[Opening Text segment section]
People are at the heart of data protection programs. We all rely on their expertise to manage the systems, advise us on database hardening, interpret the incoming monitoring data and help the organization prepare for compliance audits. These tasks continue to challenge organizations that don’t have enough skilled people to manage them, all in the face of ongoing headwinds such as:
- Increased scrutiny caused by high-profile breaches in their industries;
- New regulations, such as the European Union’s (EU) General Data Protection Regulation (GDPR); and
- The sheer magnitude of routine tasks that suck the energy out of the best and brightest.
A key to keeping people happy and engaged at the right level is to provide automation, analytics and associated visualizations to help everyone responsible for the data protection program. This extends to all levels with installation, maintenance, threat monitoring and compliance.
Data Protection for Technical Administrators and Managers
Let’s start with the folks on the ground who are managing the infrastructure for data protection. They need to focus on expanding and deepening data protection to align with business needs. But when things go wrong, they are on the firing line. They need to be able to quickly detect network connectivity issues or overloaded systems. They need to know when a problem is brewing before it becomes a full-blown outage. Even better, they need a history of such events so they can increase capacity and/or take advantage of workload balancing techniques to manage the load.
Using improved visualizations for threshold and alert conditions, administrators can proactively address issues and spend their time planning strategically rather than reacting to problems. IBM Security Guardium, for example, provides a deployment health dashboard. This dashboard includes metrics that provide both real-time and historical views of the health of the system. These graphs can help administrators understand at a glance the overall health of the monitoring system.
[Closing Text segment section]
**Task directions**
Which ongoing headwinds does the text on data protection programs list as facing organizations that don't have enough skilled people?
[Opening Provided material section]
B 2.676 -15.952 9.055
O 3.816 -12.559 9.134
O -0.868 -7.229 9.104
B -0.498 -19.794 9.184
O -3.101 -13.88 9.201
O -1.381 -11.345 9.222
B 0.004 -11.261 9.159
O -1.233 -18.647 9.326
O 2.148 -17.191 9.344
O 0.576 -10 9.317
B -2.291 -15.039 9.384
O -3.032 -16.225 9.455
O -1.029 -14.958 10.093
Sc -2.69 -10.353 10.518

O in place of one Sc atom (B16Bi4O49Sc11, charge -5), loosely relaxed in r2SCAN:
80
Lattice="-4.906 -8.4975 0 4.906 -8.4975 0 0 -5.665 10.5476" pbc="T T T"
O -1.647 -8.508 0.015
Sc -2.729 -12.272 0.077
O -3.195 -6.599 0.772
B -2.254 -7.796 1.072
O 1.992 -5.531 1.109
O 0.63 -12.691 1.231
O -1.194 -4.17 1.22
B 0.016 -11.454 1.421
O -1.371 -11.406 1.393
B -0.511 -2.976 1.434
O -0.951 -15.34 1.516
O 3.748 -10.264 1.496
B 2.589 -6.701 1.507
O 0.725 -10.346 1.632
O -3.298 -8.753 1.649
O 0.851 -3.044 1.585
O 1.75 -7.681 1.942
O -1.281 -7.371 1.985
Sc 0.577 -14.367 2.482
Bi 0.035 -5.883 2.567
Sc -2.639 -10.341 2.686
Sc 2.202 -9.568 2.666
O 2.282 -13.717 3.635
O -0.666 -13.172 3.736
O 0.806 -15.867 3.933
B 2.83 -12.47 3.862
O 2.035 -11.354 3.868
B 0.081 -17.039 3.982
B -2.032 -13.189 3.967
O -2.713 -11.999 4.027
O -4.143 -9.731 4.024
O -1.162 -9.653 3.983
O 3.616 -8.567 4.005
O -2.717 -14.364 4.139
O -0.735 -3.892 4.081
B -0.337 -8.587 4.229
O 1.009 -8.893 4.367
O -0.742 -7.303 4.432
Sc 2.363 -15.174 5.219
Sc -4.333 -11.337 5.271
Bi 0.165 -11.32 5.275
Sc 2.357 -7.49 5.324
O -0.767 -15.346 6.11
O 1.017 -13.795 6.185
B -0.335 -14.072 6.312
O -2.695 -8.299 6.404
O -0.742 -18.798 6.459
O 3.62 -14.095 6.54
O -4.133 -12.94 6.522
O -2.714 -10.664 6.511
O -1.144 -12.99 6.555
B -2.024 -9.481 6.57
O 0.806 -6.802 6.621
B 0.084 -5.629 6.566
O 2.015 -11.305 6.674
B 2.827 -10.199 6.679
O -0.655 -9.511 6.796
O 2.293 -8.946 6.911
Sc 2.198 -13.101 7.875
Sc -2.629 -12.324 7.854
Bi 0.038 -16.78 7.969
Sc 0.588 -8.302 8.071
O -1.233 -15.268 8.583
O 1.767 -14.984 8.614
O 0.855 -19.62 8.949
O -3.271 -13.91 8.901
O 0.727 -12.327 8.918
B 2.598 -15.972 9.041
O 3.75 -12.394 9.044
O -0.942 -7.344 9.033
B -0.507 -19.683 9.1
B 0.019 -11.218 9.127
O -1.368 -11.264 9.156
O -1.185 -18.487 9.316
O 0.633 -9.981 9.314
O 1.988 -17.139 9.432
B -2.236 -14.868 9.481
O -3.162 -16.08 9.752
Bi -4.779 -14.146 10.545
Sc -2.731 -10.399 10.465

O in place of one Sc atom (B16Bi4O49Sc11, charge -2, atomic moments summing to 0.9 μB), loosely relaxed in r2SCAN:
80
Lattice="-4.906 -8.4975 0 4.906 -8.4975 0 0 -5.665 10.5476" pbc="T T T"
Sc 2.181 -3.825 0.018
Bi -0.009 -16.939 0.098
O -3.231 -6.449 1.04
O 0.618 -12.619 1.216
O 1.938 -5.464 1.219
O -1.394 -11.373 1.322
B -2.347 -7.479 1.314
O -1.02 -7.264 1.343
O -1.182 -4.065 1.254
B -0.003 -11.384 1.374
B -0.526 -2.853 1.378
O 0.848 -2.838 1.383
O -1 -15.302 1.526
O 3.704 -10.146 1.482
O -2.938 -8.71 1.491
O 0.693 -10.268 1.576
B 2.541 -6.655 1.568
O 1.694 -7.612 2.02
Sc 0.44 -14.195 2.57
Bi 0.051 -5.887 2.552
Sc -2.649 -10.378 2.653
Sc 2.127 -9.538 2.688
O 2.238 -13.707 3.646
O 1.913 -11.359 3.841
O 0.718 -15.823 3.898
O -0.724 -13.041 3.853
B 2.766 -12.443 3.857
B 0.039 -17.027 3.966
B -2.107 -13.157 4.028
O -2.86 -12.019 3.976
O -1.119 -9.829 3.971
O -4.143 -9.697 3.96
O 3.579 -8.587 4.046
O -0.817 -3.814 4.09
O -2.701 -14.369 4.194
B -0.396 -8.677 4.173
O -0.971 -7.436 4.173
O 0.955 -8.834 4.388
Sc 2.302 -15.161 5.171
Sc -4.39 -11.336 5.242
Bi 0.187 -11.366 5.293
Sc 2.351 -7.522 5.362
O 0.961 -13.818 6.209
O 1.98 -16.84 6.424
O -0.796 -15.43 6.397
B -0.372 -14.115 6.433
O -0.64 -18.645 6.533
O 3.589 -14.193 6.491
O -2.766 -10.688 6.532
O -1.225 -13.075 6.647
O -4.227 -12.918 6.594
B -2.126 -9.487 6.565
O 0.817 -6.788 6.649
B 0.05 -5.643 6.57
O 2.224 -11.389 6.652
B 2.887 -10.203 6.713
O -0.781 -9.399 6.751
O 2.222 -9.015 6.877
Bi 0.246 -16.976 7.872
Sc 2.223 -13.134 7.881
Sc -2.678 -12.292 7.876
Sc 0.518 -8.394 7.99
O 1.839 -15.005 8.659
O -0.914 -14.895 8.83
O 0.752 -12.334 8.899
O 0.855 -19.653 9.052
B 2.709 -15.956 9.056
O 3.842 -12.587 9.148
B 0.001 -11.258 9.139
O -0.828 -7.253 9.134
B -0.507 -19.808 9.188
O -3.09 -13.858 9.2
O -1.385 -11.346 9.203
O -1.269 -18.685 9.321
O 2.18 -17.215 9.281
O 0.576 -9.996 9.306
O -2.91 -16.227 9.4
B -2.341 -14.995 9.357
O -0.987 -14.835 10.207
Sc -2.681 -10.344 10.519

O in place of one Sc atom (B16Bi4O49Sc11, charge -4, atomic moments summing to 0.9 μB), loosely relaxed in r2SCAN:
80
Lattice="-4.906 -8.4975 0 4.906 -8.4975 0 0 -5.665 10.5476" pbc="T T T"
Sc -2.547 -4.902 0.016
Sc 2.185 -3.803 0.007
O -2.509 -8.889 0.512
O -1.186 -6.669 0.896
O -3.471 -6.755 0.996
O 0.726 -12.698 1.224
B -2.248 -7.567 1.189
O 1.832 -5.469 1.194
O -1.088 -4.009 1.243
O -1.334 -11.498 1.351
B 0.061 -11.481 1.37
B -0.473 -2.773 1.377
O 0.903 -2.737 1.379
O -1.098 -15.277 1.505
O 0.703 -10.325 1.55
O 3.728 -10.102 1.49
B 2.45 -6.665 1.541
O 1.609 -7.644 1.964
O -2.166 -8.273 2.441
Sc 0.392 -14.271 2.547
Bi -0.02 -5.8 2.481
Sc -2.531 -10.301 2.607
Sc 2.134 -9.552 2.654
O 2.26 -13.745 3.567
O -0.705 -13.045 3.812
B 2.773 -12.47 3.81
O 1.937 -11.381 3.81
O -2.835 -11.999 3.891
O -4.143 -9.689 3.861
B 0.018 -17.038 3.95
O 0.643 -15.807 3.955
B -2.09 -13.142 3.975
O 3.56 -8.613 4.025
O -1.066 -9.875 4.061
O -0.805 -3.845 4.053
O -2.674 -14.357 4.174
B -0.353 -8.702 4.216
O -0.904 -7.451 4.233
O 0.999 -8.857 4.374
Sc 2.303 -15.22 5.168
Sc -4.381 -11.294 5.198
Bi 0.183 -11.363 5.331
Sc 2.356 -7.514 5.346
O 0.978 -13.88 6.216
O -0.861 -15.379 6.422
B -0.374 -14.101 6.42
O -2.75 -10.693 6.441
O -2.801 -8.323 6.371
O -0.663 -18.73 6.453
O 3.586 -14.16 6.454
O -4.194 -12.942 6.479
B -2.099 -9.49 6.529
B 0.052 -5.648 6.494
O -1.166 -13.008 6.576
O 0.775 -6.82 6.565
O 2.179 -11.402 6.698
B 2.906 -10.235 6.676
O -0.734 -9.486 6.761
O 2.253 -9.026 6.84
Sc 2.22 -13.168 7.84
Sc -2.674 -12.307 7.784
Sc 0.568 -8.399 7.966
Bi 0.113 -16.627 8.199
O 1.834 -15.105 8.637
O -3.084 -13.952 8.928
O 0.76 -12.387 8.872
O -1.354 -11.287 8.999
O 0.914 -19.734 9.087
B 2.711 -16.066 9.098
O 3.842 -12.544 9.073
B 0.032 -11.28 9.054
O -0.841 -7.326 9.076
B -0.451 -19.776 9.165
O -0.901 -15.08 9.232
O 0.644 -10.047 9.263
O -1.182 -18.645 9.358
O -2.965 -16.275 9.404
O 2.15 -17.252 9.487
B -2.256 -15.028 9.518
Bi -4.807 -14.008 10.446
[Closing Provided material section]
**Task answer**
- Increased scrutiny caused by high-profile breaches in their industries
- New regulations, such as the European Union's (EU) General Data Protection Regulation (GDPR)
- The sheer magnitude of routine tasks that suck the energy out of the best and brightest